*Task to complete*
Please read the text on Lake Dumb-bell and Mt Sutton, and state how high Mt Sutton is.

*Text provided*

*****

Lake Dumb-bell from Mt Sutton
Time
3-4hr return
Grade
Easy
Access
Ohau Skifield is on the Lake Ohau Road, gate key available at lodge
Map
H38 Ohau
Mt Sutton, Lake Ohau

Like a lot of trampers I have a certain love-hate relationship to ski field roads. They slash up mountainsides with grim zigzags that can be seen 50km away and at the top is usually a junkyard.

On the other hand, these roads get you into alpine places with satisfying ease and open up walking possibilities that you wouldn’t normally consider. For example, the drive up to The Remarkables Ski Field near Queenstown is a superb and easy way to access the beautiful Rastus Burn tarns.

Mt Sutton is 2007m high and overlooks Lake Ohau. It would be some slog from the lakeside, but the ski field road to the Ohau Skifield solves the problem. I’d take a topo map, lunch and back-up clothes, but even so on a nice day Mt Sutton is a great day out for not much effort.

*****

*Extracted material*
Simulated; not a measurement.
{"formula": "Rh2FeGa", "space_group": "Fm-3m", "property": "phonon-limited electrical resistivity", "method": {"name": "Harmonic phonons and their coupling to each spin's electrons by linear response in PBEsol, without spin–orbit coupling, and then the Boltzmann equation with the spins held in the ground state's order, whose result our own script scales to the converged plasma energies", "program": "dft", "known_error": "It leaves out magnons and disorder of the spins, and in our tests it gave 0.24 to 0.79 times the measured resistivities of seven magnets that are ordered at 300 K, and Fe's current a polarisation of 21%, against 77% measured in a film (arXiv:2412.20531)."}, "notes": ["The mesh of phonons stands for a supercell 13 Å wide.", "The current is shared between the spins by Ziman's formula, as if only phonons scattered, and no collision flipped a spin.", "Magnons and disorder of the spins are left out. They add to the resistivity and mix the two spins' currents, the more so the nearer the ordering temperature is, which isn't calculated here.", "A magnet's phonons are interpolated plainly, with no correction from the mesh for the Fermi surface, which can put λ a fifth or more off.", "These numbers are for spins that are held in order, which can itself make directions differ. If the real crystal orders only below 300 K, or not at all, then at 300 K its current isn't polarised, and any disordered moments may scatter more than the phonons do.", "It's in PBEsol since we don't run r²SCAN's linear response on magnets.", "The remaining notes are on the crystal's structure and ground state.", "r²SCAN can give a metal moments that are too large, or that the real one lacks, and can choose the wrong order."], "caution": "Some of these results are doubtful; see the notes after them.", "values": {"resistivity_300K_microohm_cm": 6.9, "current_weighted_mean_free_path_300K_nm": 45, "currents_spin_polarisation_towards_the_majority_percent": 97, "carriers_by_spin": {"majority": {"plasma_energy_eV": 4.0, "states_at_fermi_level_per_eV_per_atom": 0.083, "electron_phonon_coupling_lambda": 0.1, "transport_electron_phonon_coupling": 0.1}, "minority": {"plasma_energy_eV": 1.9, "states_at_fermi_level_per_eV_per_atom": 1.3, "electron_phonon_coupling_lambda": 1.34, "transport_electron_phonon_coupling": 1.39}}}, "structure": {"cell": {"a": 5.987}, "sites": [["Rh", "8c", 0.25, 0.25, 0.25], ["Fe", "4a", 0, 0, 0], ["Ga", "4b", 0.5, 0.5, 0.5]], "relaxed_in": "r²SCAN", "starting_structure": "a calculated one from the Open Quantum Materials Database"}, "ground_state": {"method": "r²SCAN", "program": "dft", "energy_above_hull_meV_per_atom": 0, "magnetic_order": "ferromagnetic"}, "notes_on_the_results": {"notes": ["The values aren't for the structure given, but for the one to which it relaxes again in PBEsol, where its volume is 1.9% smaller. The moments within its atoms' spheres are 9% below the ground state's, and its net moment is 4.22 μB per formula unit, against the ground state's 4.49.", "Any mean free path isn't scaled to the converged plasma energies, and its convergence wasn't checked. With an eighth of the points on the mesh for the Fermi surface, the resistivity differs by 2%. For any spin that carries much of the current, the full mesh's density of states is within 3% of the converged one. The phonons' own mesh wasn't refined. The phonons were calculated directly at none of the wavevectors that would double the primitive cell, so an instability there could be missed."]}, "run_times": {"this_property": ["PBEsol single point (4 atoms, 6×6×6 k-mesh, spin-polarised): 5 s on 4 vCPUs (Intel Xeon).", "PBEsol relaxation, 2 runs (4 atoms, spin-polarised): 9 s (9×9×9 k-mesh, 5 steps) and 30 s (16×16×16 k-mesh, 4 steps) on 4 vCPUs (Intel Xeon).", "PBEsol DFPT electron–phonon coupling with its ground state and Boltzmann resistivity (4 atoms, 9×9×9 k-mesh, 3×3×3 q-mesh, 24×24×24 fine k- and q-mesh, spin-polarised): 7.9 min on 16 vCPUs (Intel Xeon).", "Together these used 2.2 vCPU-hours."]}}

*****

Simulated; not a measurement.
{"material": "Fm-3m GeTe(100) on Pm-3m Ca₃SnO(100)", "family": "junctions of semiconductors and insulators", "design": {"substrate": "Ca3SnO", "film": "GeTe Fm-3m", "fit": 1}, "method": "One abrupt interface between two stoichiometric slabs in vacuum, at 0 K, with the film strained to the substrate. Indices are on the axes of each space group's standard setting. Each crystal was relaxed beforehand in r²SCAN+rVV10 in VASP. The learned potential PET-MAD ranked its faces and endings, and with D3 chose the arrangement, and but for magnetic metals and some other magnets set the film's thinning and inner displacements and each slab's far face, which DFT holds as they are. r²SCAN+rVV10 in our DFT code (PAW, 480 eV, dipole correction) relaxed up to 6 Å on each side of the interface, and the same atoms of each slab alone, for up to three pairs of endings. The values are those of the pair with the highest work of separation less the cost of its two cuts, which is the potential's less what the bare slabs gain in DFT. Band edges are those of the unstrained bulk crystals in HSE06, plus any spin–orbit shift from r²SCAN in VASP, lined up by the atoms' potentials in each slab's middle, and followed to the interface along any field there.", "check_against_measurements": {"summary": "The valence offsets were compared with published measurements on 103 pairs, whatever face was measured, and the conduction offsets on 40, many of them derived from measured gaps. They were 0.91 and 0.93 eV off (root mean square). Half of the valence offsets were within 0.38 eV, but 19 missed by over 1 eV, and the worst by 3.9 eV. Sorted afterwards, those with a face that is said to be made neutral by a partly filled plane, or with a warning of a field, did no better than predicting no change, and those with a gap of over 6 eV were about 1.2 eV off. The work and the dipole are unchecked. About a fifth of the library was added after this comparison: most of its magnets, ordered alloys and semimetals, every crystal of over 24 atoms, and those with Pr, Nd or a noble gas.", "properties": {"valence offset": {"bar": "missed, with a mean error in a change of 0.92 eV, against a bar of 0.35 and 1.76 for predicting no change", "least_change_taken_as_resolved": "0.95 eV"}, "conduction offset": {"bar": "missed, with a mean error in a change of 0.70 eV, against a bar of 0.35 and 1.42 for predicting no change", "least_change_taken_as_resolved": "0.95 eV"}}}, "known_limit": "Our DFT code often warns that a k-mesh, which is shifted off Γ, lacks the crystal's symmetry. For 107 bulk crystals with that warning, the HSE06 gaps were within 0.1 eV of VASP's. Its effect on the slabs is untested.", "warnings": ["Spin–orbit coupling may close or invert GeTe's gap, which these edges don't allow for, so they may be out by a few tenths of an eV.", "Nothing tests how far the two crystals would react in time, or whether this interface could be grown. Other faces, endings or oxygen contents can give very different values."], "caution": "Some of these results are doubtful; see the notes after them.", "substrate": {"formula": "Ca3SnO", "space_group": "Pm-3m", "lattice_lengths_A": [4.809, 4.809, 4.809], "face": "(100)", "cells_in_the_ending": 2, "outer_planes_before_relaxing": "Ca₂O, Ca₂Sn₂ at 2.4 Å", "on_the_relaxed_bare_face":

*****

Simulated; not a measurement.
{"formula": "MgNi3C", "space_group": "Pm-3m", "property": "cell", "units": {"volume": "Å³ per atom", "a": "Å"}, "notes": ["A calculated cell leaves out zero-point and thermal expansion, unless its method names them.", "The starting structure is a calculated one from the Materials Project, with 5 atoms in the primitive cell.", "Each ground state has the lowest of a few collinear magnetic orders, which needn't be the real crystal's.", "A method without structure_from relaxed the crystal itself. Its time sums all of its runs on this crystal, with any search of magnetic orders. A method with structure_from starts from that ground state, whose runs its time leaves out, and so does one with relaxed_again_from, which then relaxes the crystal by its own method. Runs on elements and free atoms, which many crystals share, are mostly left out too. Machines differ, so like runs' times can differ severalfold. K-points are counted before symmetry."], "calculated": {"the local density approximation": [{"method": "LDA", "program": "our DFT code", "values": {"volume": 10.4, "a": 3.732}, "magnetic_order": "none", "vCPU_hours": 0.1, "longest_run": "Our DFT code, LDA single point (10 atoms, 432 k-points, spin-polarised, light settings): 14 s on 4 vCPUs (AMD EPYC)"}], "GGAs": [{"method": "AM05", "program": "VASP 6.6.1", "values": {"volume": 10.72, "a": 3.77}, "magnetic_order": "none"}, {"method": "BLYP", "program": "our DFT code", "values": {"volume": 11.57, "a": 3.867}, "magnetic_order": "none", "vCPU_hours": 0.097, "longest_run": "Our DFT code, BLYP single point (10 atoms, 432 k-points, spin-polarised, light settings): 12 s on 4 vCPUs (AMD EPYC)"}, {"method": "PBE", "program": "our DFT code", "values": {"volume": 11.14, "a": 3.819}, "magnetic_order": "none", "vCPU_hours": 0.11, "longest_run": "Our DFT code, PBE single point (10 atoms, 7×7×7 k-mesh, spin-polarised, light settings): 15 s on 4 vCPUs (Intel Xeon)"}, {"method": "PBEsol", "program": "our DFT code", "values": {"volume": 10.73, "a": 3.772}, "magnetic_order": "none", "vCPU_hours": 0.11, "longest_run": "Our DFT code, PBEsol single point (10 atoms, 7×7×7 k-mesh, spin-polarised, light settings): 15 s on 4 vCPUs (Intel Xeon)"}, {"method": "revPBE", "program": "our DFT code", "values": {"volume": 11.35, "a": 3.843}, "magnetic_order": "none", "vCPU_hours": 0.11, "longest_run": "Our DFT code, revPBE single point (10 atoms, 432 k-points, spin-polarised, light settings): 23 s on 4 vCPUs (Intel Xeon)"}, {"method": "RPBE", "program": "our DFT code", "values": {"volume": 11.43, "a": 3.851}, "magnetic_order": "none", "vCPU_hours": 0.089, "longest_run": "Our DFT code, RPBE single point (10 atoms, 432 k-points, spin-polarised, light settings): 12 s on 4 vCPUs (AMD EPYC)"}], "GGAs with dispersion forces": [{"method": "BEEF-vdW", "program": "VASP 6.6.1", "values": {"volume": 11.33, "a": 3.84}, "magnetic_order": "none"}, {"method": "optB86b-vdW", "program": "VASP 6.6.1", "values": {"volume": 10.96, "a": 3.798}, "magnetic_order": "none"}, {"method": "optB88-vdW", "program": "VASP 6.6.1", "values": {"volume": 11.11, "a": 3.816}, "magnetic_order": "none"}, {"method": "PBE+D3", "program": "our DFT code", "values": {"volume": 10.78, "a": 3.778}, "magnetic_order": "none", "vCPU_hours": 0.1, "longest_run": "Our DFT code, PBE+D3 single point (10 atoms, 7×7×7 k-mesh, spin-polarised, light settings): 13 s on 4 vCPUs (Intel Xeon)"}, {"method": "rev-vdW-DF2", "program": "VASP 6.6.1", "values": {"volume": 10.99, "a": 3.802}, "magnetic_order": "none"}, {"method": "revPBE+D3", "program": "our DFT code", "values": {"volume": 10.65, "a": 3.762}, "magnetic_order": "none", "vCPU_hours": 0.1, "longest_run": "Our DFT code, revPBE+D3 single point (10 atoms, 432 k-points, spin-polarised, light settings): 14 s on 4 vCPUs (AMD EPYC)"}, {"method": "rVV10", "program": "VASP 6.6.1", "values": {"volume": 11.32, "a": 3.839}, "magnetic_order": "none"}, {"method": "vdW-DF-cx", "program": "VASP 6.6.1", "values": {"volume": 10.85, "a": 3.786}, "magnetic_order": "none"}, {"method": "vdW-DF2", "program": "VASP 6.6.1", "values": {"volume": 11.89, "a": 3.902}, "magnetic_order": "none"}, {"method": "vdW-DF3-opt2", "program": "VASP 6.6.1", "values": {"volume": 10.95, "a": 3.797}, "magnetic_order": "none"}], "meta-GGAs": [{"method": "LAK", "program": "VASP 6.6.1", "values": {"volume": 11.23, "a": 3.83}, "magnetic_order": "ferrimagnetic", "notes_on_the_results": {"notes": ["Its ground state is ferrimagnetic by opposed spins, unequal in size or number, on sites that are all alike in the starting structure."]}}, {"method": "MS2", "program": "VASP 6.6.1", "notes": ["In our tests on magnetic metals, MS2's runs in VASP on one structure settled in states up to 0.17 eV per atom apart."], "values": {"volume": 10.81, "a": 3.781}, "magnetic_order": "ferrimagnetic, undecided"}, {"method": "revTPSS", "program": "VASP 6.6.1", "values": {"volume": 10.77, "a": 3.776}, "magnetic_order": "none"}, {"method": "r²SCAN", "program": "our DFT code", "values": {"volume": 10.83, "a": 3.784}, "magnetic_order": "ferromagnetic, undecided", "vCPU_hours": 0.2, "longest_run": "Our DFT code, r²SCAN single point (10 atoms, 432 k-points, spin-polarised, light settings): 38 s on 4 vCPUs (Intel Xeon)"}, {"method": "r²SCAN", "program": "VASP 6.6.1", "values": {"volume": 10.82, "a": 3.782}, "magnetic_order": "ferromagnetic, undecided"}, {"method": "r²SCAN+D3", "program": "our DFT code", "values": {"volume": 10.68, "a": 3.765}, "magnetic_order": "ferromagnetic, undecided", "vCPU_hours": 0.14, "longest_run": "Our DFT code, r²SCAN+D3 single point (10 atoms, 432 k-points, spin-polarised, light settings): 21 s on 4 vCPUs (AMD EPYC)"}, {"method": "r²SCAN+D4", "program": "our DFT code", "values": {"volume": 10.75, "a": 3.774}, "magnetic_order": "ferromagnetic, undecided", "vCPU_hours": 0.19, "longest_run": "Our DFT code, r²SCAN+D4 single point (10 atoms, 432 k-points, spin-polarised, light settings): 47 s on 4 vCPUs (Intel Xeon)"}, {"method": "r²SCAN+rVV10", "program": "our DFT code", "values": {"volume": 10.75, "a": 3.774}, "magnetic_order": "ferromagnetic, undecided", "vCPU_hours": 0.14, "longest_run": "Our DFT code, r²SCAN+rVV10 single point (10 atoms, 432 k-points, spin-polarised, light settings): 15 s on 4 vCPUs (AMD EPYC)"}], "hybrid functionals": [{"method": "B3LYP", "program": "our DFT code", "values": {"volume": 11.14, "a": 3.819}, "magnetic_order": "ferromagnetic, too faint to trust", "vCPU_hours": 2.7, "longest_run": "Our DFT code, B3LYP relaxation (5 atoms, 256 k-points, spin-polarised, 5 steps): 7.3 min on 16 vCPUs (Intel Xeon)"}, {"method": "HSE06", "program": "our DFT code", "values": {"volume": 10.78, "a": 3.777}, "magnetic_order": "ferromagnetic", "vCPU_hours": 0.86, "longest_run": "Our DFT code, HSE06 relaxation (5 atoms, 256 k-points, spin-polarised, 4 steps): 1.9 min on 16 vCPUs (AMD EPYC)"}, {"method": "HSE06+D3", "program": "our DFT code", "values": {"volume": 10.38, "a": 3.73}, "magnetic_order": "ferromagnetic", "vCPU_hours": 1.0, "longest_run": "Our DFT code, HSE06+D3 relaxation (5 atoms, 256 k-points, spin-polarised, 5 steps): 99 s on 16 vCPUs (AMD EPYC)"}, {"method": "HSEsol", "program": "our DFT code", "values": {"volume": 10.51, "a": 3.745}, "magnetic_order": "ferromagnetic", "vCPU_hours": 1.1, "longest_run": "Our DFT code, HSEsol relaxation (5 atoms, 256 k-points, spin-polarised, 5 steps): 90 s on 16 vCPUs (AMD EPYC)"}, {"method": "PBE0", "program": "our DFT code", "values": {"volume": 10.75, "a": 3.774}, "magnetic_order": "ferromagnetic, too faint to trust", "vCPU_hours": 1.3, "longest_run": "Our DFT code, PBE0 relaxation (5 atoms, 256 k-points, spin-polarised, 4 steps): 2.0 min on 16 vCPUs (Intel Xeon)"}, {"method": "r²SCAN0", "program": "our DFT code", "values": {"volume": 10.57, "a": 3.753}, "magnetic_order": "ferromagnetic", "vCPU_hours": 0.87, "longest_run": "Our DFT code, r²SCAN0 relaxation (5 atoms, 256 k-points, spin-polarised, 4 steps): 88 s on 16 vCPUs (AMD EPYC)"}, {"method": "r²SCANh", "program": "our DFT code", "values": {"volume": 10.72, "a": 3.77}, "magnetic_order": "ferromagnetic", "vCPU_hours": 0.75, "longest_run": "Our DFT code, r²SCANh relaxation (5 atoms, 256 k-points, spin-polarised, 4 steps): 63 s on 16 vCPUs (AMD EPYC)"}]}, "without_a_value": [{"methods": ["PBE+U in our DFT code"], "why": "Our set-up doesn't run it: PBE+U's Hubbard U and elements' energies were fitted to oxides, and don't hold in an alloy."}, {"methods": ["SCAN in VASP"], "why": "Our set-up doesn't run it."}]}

*****

*Solution to the problem*
2007m